Books (About Sex) for Bernard Lewis

Yes, it's high time Mr. Lewis learned about sex.

In amongst reporting on struggles in Egypt, the tragedy in Norway, and other news, I stumbled across a few tweets yesterday about this silliness in Time magazine:

“(I can’t get no) satisfaction” was certainly not on the sound track to the Arab revolts. But it might very well have been their subtext, according to the well-known Middle East scholar Bernard Lewis, who argued in an interview with the Jerusalem Post that the uprisings were fueled in part by sexual frustration. “In the Muslim world, casual sex, Western-style, doesn’t exist,” Lewis said. “If a young man wants sex, there are only two possibilities — marriage and the brothel. You have these vast numbers of young men growing up without the money either for the brothel or the bride-price, with raging sexual desire. On the one hand, it can lead to the suicide bomber. On the other hand, sheer frustration.”

This somewhat questionable reportage is followed by the sentence, “The theory has drawn virulent rebuttals from some and slow nods of acceptance from others.” (Neither the virulent rebutters nor the slow nodders are named.)

Yes, I realize that Bernard Lewis is 95, and that he’s perhaps a bit set in his ways. But, dearie, it’s never too late! Indeed, once he gets started, Mr. Lewis will find that it’s difficult to read through a contemporary Arab novel without stumbling across some treatment of non-marital sex and desire. But we’re not just looking for any treatment. For Lewis, we want truly interesting literary depictions of sex and attitudes toward sex.

We’ll start him out with two memoirs: Life is More Beautiful than Paradise, by Egyptian author Khaled al-Berry, which looks into the relationship between desire and Islamist organizations in upper Egypt, and Moroccan Abdellah Taia’s Salvation Army, a lovely discussion of desire, gay sex, the movies, and other things. Mr. Lewis can also find Taia’s “The Wounded Man” in the Beirut39 collection.

Habib Selmi’s The Scents of Marie-Claire has beautiful descriptions of the fading of a sexual relationship between a Frenchwoman and a Tunisian man.

And Mr. Lewis will find that Hanan al-Shaykh’s The Story of Zahra is a must-read, for the relationships between family, power, and the enjoyment of sex. (More suggested al-Shaykh novels here.)

If he would like a more erotic break, he can read some of Adonis’s poems about desire.

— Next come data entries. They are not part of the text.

Task: estimate the LAK result for InAlO3 (R3m, #160) (-3.6% isotropic strain within the (11-20) plane).
Answer: strain energy per atom 30.48 meV per atom and average of the two in-plane principal stresses (tension taken as positive) -11.79 GPa

Task: estimate the RPA@r2SCAN result for TaNbVN3 (P-6, #174).
Answer: E_f -1.1 eV atom⁻¹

First-principles data

a FeSi-type ruthenium monosilicide(001) slab (space group No. 198) (t_film = 7.0 Å) was studied in SevenNet-l3i5 (machine-learned potential), where its specific surface energy equals 1.8 J m⁻².
a Ga2Al2N3As(010) slab (space group No. 8) (t_film = 6.8 Å) was studied in PBE, where its specific surface energy equals 0.5 J m⁻².
Within r²SCAN, a HfFeGe(10-10) slab (space group No. 189) (t_film = 11.2 Å) (remark: doubtful: it includes the strain energy of another functional's geometry) is found to have a specific surface energy of 2.1 J m⁻².
a CuPt-ordered AlGaAs2(11-20) slab (t_film = 12.2 Å) was studied in WC (remark: doubtful: it includes the strain energy of another functional's geometry), where its specific surface energy equals 0.8 J m⁻².
an In3Ga2As5(010) slab (space group No. 8) (t_film = 8.5 Å) was studied in PET-OMAD-S (machine-learned potential), where its specific surface energy equals 0.5 J m⁻².
Within PBEsol, an orthorhombic tungsten diphosphide(010) slab (t_film = 5.6 Å) is found to have a specific surface energy of 1.6 J m⁻².
Within r²SCAN, an IrCoGeSi(001) slab (space group No. 4) (t_film = 4.7 Å) is found to have a specific surface energy of 1.4 J m⁻².
a Ga2AlPAs2(100) slab (space group No. 119) (t_film = 7.9 Å) was studied in PET-OMAD-S (machine-learned potential), where its specific surface energy equals 0.7 J m⁻².
Within LDA, a Nb2RuPt(110) slab (space group No. 123) (t_film = 4.0 Å) (remark: doubtful: it includes the strain energy of another functional's geometry) is found to have a specific surface energy of 2.9 J m⁻².
Within PW91, the (10-10) face of CsC8 (cesium graphite) (space group No. 191) (t_film = 17.2 Å) (remark: doubtful: it includes the strain energy of another functional's geometry) is found to have a specific surface energy of 2.3 J m⁻².
a rutile-type silica(001) slab (t_film = 9.4 Å) was studied in PBEsol, where its specific surface energy equals 2.9 J m⁻². Experiment gives SiO2 (amorphous) a mean surface energy of 0.27 J/m² (surface enthalpy).
Within PBEsol, a Na2LiSbO4(11-20) slab (space group No. 187) (t_film = 3.6 Å) is found to have a specific surface energy of 0.3 J m⁻².
a WGeSi(010) slab (space group No. 8) (t_film = 4.6 Å) was studied in PET-OMat-S (machine-learned potential), where its specific surface energy equals 1.7 J m⁻².
The (010) surface of IrAl3 (space group C2/m) (8.7 Å film) was studied in PBEsol, where its specific surface energy equals 1.7 J m⁻².
a Li3YBi2(10-10) slab (space group No. 164) (t_film = 8.1 Å) was studied in PBE, where its specific surface energy equals 0.8 J m⁻².
a Cu3Au-type TaIr3(111) slab (t_film = 4.5 Å) was studied in r²SCAN (remark: doubtful: it includes the strain energy of another functional's geometry), where its specific surface energy equals 2.7 J m⁻².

Computed values

Task: estimate the SCAN result for V2TaNbO8 (C222) (remark: doubtful: it includes the strain energy of another functional's geometry).
Answer: enthalpy of mixing ΔH_mix from the I-4m2 end members VNbO4 and VTaO4 1.330 meV atom⁻¹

Then Mr. Lewis will want to resume his literary quest to understand modern human sexuality by reading Mohammed Choukri’s For Bread Alone. He’ll unfortunately need to explore how desire can become twisted, and yoked into the service of other desires, by reading Elias Khoury’s Yalo. Yemeni novelist Zayd Mutee Dammaj also gives an interesting portrait of the relationship between power, culture, and sexual desire in his novel The Hostage.

If Mr. Lewis’s attention span is failing him, there’s a short excerpt of Jordanian author Ghalib Halasa’s Sultanah, trans. Ali Issa, posted on Jadaliyya.

Then, if Mr. Lewis needs a pick-me-up, for a freeing portrait of sex as (potential) liberation, he may explore  So You May See, by Mona Prince. More about that book later in the week.

Of course, this is a serious issue deserving of serious treatment, such as:

Maya Mikdashi: What is Good Sex?

And I can say nothing about it, but @benjamingeer recommends: Sexuality in the Arab World,
Edited by Samir Khalaf and John Gagnon.